Brownlee has been pleased with McGinnis’ transition back to catcher, as well as seeing him teach freshman CJ Schaeffer on how to be a good catcher at the next level.

“He’s helped CJ a lot,” Brownlee said. “They have a great relationship. It’s fun to watch them behind the plate.”

Schaeffer appreciates what McGinnis has done for him.

“He helped me improve a lot,” he said. “It is kind of a blessing.”

The next level

McGinnis hasn’t reflected yet on his career. He doesn’t want to do that right now.

“I’m taking it one day at a time,” he said. “It’s not time to reflect; we’ll save that until when I graduate and I play my last baseball game.”

The thought of being in the professional ranks has crossed McGinnis’ mind. It’s a goal he’s had since he was little.

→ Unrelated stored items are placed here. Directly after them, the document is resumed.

Simulation summary

| Formula | Symmetry | Method | Result |
|---|---|---|---|
| PtNiO4 | Cmmm | r²SCAN+U | density ρ 8.42 g/cm³; energy relative to competing phases 41 meV/atom; D(E_F) 0.11 per eV per atom |
| ordered Ba2GaTa0.125Nb0.875O6 | I4mm | HSE06 | computed band-gap energy 4.11 eV |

First-principles data

Q: What does HSE06@PBE give for beta-Si3N4 (0001) in P6_3/m, no. 176 (5.8 Å thick layer)?
A: The ionization potential is 7.08 eV.

Q: What does PBEsol+D3(BJ) give for Al1 Ga2 Sb3 (100) in Imm2, no. 44 (8.7 Å thick layer)?
A: The ionization potential is 4.56 eV.

Q: What does PBEsol give for ordered Hf0.5Zr0.5C (10-10) in R-3m, no. 166 (3.8 Å thick layer)?
A: The ionization potential is 3.64 eV.

Task: estimate the PBEsol result for zinc-blende Si0.5Ge0.5 (110) (hydrogen-terminated film, 13.8 Å thick).
Answer: ionization potential 4.43 eV

Task: estimate the HSE06@PBE result for a free-standing 2D crystal of Ga3 S2 Sb3 Se6 Te1 (remark: doubtful).
Answer: ionization potential 5.13 eV

Task: estimate the PBEsol result for Ga2 N1 P1 (11-20) in P3m1, no. 156 (3.5 Å thick layer).
Answer: ionization potential 5.54 eV

Task: estimate the PBEsol result for a sheet of skippenite (Bi2Se2Te) in R-3m (2 layers).
Answer: ionization potential 5.35 eV

Task: estimate the PBEsol result for the (110) surface of CsKSiF6 in F-43m (6.1 Å film).
Answer: ionization potential 7.79 eV

Q: What does HSE06@PBE give for H1 Na1 (001) in Fm-3m, no. 225 (21.5 Å thick layer)?
A: The ionization potential is 4.91 eV.

Q: What does AM05 give for F3 Y1 (10-10) in P-3m1, no. 164 (17.0 Å thick layer)?
A: The ionization potential is 8.88 eV.

Q: What does HSE06 give for C1 Ga2 S1 (11-20) in R3m, no. 160 (10.5 Å thick layer)?
A: The ionization potential is 5.49 eV.

Task: estimate the r2SCAN result for O4 Sc1 Ta1 (100) in I-4m2, no. 119 (3.9 Å thick layer).
Answer: ionization potential 7.64 eV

Simulation summary

We ran r2SCAN (on a learned potential's structures, which DFT didn't relax again where its forces were small, with any size correction from that potential's own relaxations) on LaIn3 [Pm-3m] (ion: H, by: interstitial, directions: 3) and found that its Em (H_i, 3D) is 0.27 eV.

Computed values

When Al₄Ni₁₅V in P4/mmm, no. 123 is calculated with r²SCAN (remark: the magnetic order is undecided), the net moment is 0.1 μB per atom. We ran r²SCAN on Chevrel-phase Mo₆PbSe₈ and found that its net moment is 0.0 μB per atom. We ran r²SCAN on Li₂Te (lithium telluride) in P6₃/mmc, no. 194 and found that its net moment is 0.0 μB per atom. When CoGe₂Zr in Pbam, no. 55 is calculated with r²SCAN, the net moment is 0.0 μB per atom. When monoclinic gallium oxide is calculated with r²SCAN, the net moment is 0.0 μB per atom. When CoS₆Ta₃ in P6₃22, no. 182 is calculated with r²SCAN (remark: the magnetic order is undecided), the net moment is 0.0 μB per atom. When In₄Rb in I4/mmm, no. 139 is calculated with r²SCAN, the net moment is 0.0 μB per atom. We ran r²SCAN on LaMn₂Si₂ in I4/mmm, no. 139 and found that its net moment is 0.0 μB per atom. In the lab, it shows a net moment of 0.688 μB/atom (give or take 0.08, the ferromagnetic component of a canted order, at 3 K, by neutron diffraction, on a powder). We ran r²SCAN on SrPd3O6 in Cmmm and found that its net moment is 0.0 μB per atom. When CaIrSi₂ in Cmcm, no. 63 is calculated with r²SCAN, the net moment is 0.0 μB per atom. When RaMo2TeO9 in P21 is calculated with r²SCAN, the net moment is 0.0 μB per atom. We ran r²SCAN on Al₂Ir₃Ti₃ in R3m, no. 160 and found that its net moment is 0.0 μB per atom. When Co₂GaNd₂ in Immm, no. 71 is calculated with r²SCAN (remark: 4f moments left out), the net moment is 0.5 μB per atom. When Be₅Pd in F-43m, no. 216 is calculated with r²SCAN, the net moment is 0.0 μB per atom. We ran vdW-DF-cx on BrNdOs in P-3m1, no. 164 (remark: 4f moments left out) and found that its net moment is 0.0 μB per atom. We ran r2SCAN+U on orthorhombic Gd₂O₅Ti (remark: the magnetic order is undecided) and found that its net moment is 0.0 μB per atom.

PBEsol+U predicts that BaSrZrTiO6 in Pmmm (remark: doubtful: it includes the strain energy of another functional's geometry) has an energy of mixing ΔE_mix (reference states: Ba₂ZrTiO₆ and Sr₂ZrTiO₆, both in space group P4/mmm) of 1.992 meV/atom.

DFT-PBEsol predicts that the V_N⁰ defect (site 2 of 8) in ordered Ge₀.₅Si₂.₅N₄ in Pm, monoclinic (28-atom cell) has a calculated largest energy gap near the Fermi level of 1.418 eV and a calculated electronic gap between occupied and empty levels of 0.000 eV.

DFT-PBEsol predicts that In4Te5S in Cm (remark: doubtful) has a hole effective mass (harmonic mean over directions) of 0.535 m0.

DFT-PBEsol predicts that the (11-20) surface of PbCdTe2 in R-3m (8.8 Å film) has an electron affinity χ of 4.25 eV.

PBE+D3(BJ) gives an ultrathin sheet of ordered Bi₂Se₀.₅Te₂.₅ in P2/m, monoclinic (2 layers) an ionization energy of 5.03 eV.

DFT-PBEsol predicts that the (100) face of NbW intermetallic in Cmmm, orthorhombic (4.8 Å film) has a calculated VBM–CBM gap of 0.00 eV.

HSE06@PBE gives Pb substituting for Ca (next to 2 Se and 4 Te) in Ca4Te3Se in Pm-3m (1 in 16) a calculated largest energy gap near the Fermi level of 2.569 eV and a calculated electronic gap between occupied and empty levels of 2.569 eV.

r²SCAN+D3(BJ) predicts that the (110) surface of InN in F-43m (7.1 Å film) has an electron affinity χ of 4.62 eV. Measurements on InN (P63mc) find an electron affinity of 5.8 eV.

DFT (LDA) gives the monoclinic AlGaO₃ (001) surface in C2/m, monoclinic (16.5 Å film) a calculated lowest direct bandgap of 1.786 eV. In experiments on AlGaO3 (alloy, R-3c), the band gap is 6.45 eV (film, XPS energy-loss onset).

DFT (LDA) gives the ordered InP₀.₅Sb₀.₅ (112̄0) surface in R3m, rhombohedral (4.4 Å film) a surface energy per unit area of 0.51 J/m^2.

r²SCAN+D3(BJ)-ATM predicts that ordered YGaAl₀.₅In₀.₅N₃ in P1, triclinic has a hole effective mass (harmonic mean over directions) of 1.440 m0.

DFT-PBEsol gives the (101) face of cobalt boride (Co₂B) in I4/mcm, tetragonal (7.9 Å film) a surface energy per unit area of 3.14 J/m^2.

DFT-PBEsol gives the (11-20) surface of HfZr in P-6m2 (9.5 Å film) a work function of 3.20 eV.

HSE06@PBE predicts that the (10-10) surface of wurtzite ZnSe in P63mc (6.9 Å film) has a calculated VBM–CBM gap of 2.90 eV. Experimentally, bulk ZnSe (wurtzite, P63mc) has a band gap of 2.8 eV (0 K, direct).

DFT-PBEsol predicts that the gamma′-Co₃Ti (111) surface (4.1 Å film) (remark: doubtful) has a net magnetic moment μ of 0.76 μB/atom.

DFT-PBEsol gives the (10-10) surface of LiSbTe2 in P-3m1 (7.4 Å film) an electron affinity χ of 4.10 eV.

DFT (LDA) gives the (110) face of vanadium boride (VB) in Fm3̄m, cubic (10.6 Å film) (remark: doubtful: it includes the strain energy of another functional's geometry) a surface energy per unit area of 4.41 J/m^2.

PET-OMat-S (machine-learned potential) predicts that I substituting for Te in MnTe in Cmcm (1 in 16) (remark: doubtful) has a ΔE_sub of 0.50 eV.

DFT (r2SCAN) predicts that ordered Mg₀.₂Zn₀.₈O in I4̄m2, tetragonal has a lattice parameter a of 3.228 Å and a cell length c of 22.74 Å.

rev-vdW-DF2 predicts that the V_Te⁰ defect (site 3 of 4) in ordered W₀.₂₅Mo₀.₇₅Te₂ in Pmm2, orthorhombic (24-atom cell) has a mean radial displacement of the defect's first coordination shell (positive outward) of -0.082 Å and a maximum host-atom displacement of 0.102 Å.

r²SCAN+D3(BJ) gives an ultrathin sheet of ordered Sn₀.₅Ge₀.₅Bi₂Se₄ in Cm, monoclinic (1 layer) (remark: doubtful) an ionization energy of 5.80 eV.

DFT (r2SCAN) predicts that the (001) surface of fcc La in Fm-3m (10.3 Å film) (remark: doubtful) has a N(E) within ~0.2 eV of E_F of 1.902 states/eV per atom.

DFT-PBE gives the V_Ti⁰ defect (site 1 of 3) in hafnium titanium nitride (HfTi₂N₃) in P2/m, monoclinic (24-atom cell) a N(E) within ~0.4 eV of E_F of 0.344 states/eV per atom.

PBE+D3(BJ) gives a sheet of Bi3Se4 in R-3m (2 layers) a cleavage energy of 0.40 J/m^2.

Computed values

crystal & symmetry & functional & incompressibility [GPa] \\
\hline
Os4Ga & I4/m, No. 87 & PET-MAD-S 1.6 (machine-learned potential) & 322 \\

Computed values

A (110)-oriented surface of cubic thallium hexachloroplatinate [Fm-3m, #225] (top layer 2 Cl, then Tl₂PtCl₂, from the bulk band edges) was studied in r²SCAN+rVV10, where its electron affinity equals 5.64 eV.

A (001)-oriented surface of monoclinic Bi1 O4 Y1 [P2/c, #13] (top layer half a plane of O, then half a plane of O, O and YBi, from the bulk band edges) was studied in r2SCAN, where its electron affinity equals 6.74 eV.

Within HSE06, a (130)-oriented surface of orthorhombic Bi2 Cu1 K1 S4 [Cmc2₁, #36] (top layer Cu, then K, from the bulk band edges) is found to have an electron affinity of 3.34 eV.

The (210) surface of K3AuO [Pm-3m] (ending in K2O over KAu, from the bulk band edges) was studied in r²SCAN+rVV10, where its electron affinity equals 1.97 eV.

The (102) surface of SrNiC2 [Amm2] (ending in 2 C over Sr, from the bulk band edges) was studied in r2SCAN, where its electron affinity equals 2.56 eV.

A (001)-oriented surface of orthorhombic Ag1 Ba1 O9 P3 [P2₁2₁2₁, #19] (top layer O, then O and BaO, from the bulk band edges) was studied in r2SCAN, where its electron affinity equals 1.88 eV.

A (001)-oriented surface of verbeekite (palladium diselenide) (top layer Se, then Pd, from the bulk band edges) was studied in HSE06, where its electron affinity equals 5.06 eV. In experiments on PdSe2 (Pbca), the electron affinity is 4.35 eV (nanostructure, 10.5 nm thick nanosheet).

Within r2SCAN, a (001)-oriented surface of monoclinic Ba2 La1 O6 Ru1 [C2/m, #12] (top layer half a plane of La, then O, from the bulk band edges) is found to have an electron affinity of 1.34 eV.

A (20-1)-oriented surface of monoclinic Se3 V2 [C2/m, #12] (top layer Se, then Se and Se, from the bulk band edges) was studied in r²SCAN+rVV10, where its electron affinity equals 5.15 eV.

Within r²SCAN+rVV10, a (-111)-oriented surface of triclinic Au1 P10 [P-1, #2] (top layer Au₂P, then 2 P, from the bulk band edges) is found to have an electron affinity of 3.86 eV.

A (001)-oriented surface of orthorhombic barium aluminate [P2₁2₁2₁, #19] (top layer Al₂O₃, then Al₂O₃, from the bulk band edges) was studied in r2SCAN, where its electron affinity equals 2.25 eV.

Within r²SCAN+U, a (01-2)-oriented surface of triclinic strontium cobalt tungstate [P-1, #2] (top layer O, then O, from the bulk band edges) is found to have an electron affinity of 3.35 eV.

A (001)-oriented surface of tetragonal In3 Ru1 [P4₂/mnm, #136] (top layer half a plane of In, then In, from the bulk band edges) was studied in r2SCAN, where its electron affinity equals 3.66 eV.

Within r2SCAN, the (0001) surface of BaAl2Sb2O7 [R32] (ending in half a plane of Ba over 3 O, from the bulk band edges) is found to have an electron affinity of 1.15 eV.

Within r²SCAN+U, a (11-20)-oriented surface of rhombohedral O6 V1 Y3 [R-3, #148] (top layer O, then Y and O, from the bulk band edges) is found to have an electron affinity of 1.92 eV.

A (01-12)-oriented surface of rhombohedral Cu1 Gd1 O2 [R-3m, #166] (top layer O, then GdCu, from the bulk band edges) was studied in HSE06, where its electron affinity equals 1.44 eV.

“I think there’s a chance,” McGinnis said. “There’s a possibility if it happens, I’ll be more than thankful for that opportunity. If it doesn’t, I’ll continue on with my life.”

Brownlee has had two former Leathernecks drafted, and hopes McGinnis can be his third.

“There’s not of ton of catching out there,” he said. “I’ve had catchers drafted, but I’m not focusing on that.”

There’s still another year left to go, but the memories McGinnis has made during his time in Macomb will stay with him forever.

“The friendships I’ve made here are unbelievable,” he said. “All the guys are great, the coaching staff, the community, all those relationships I’m going to take away from here positively.”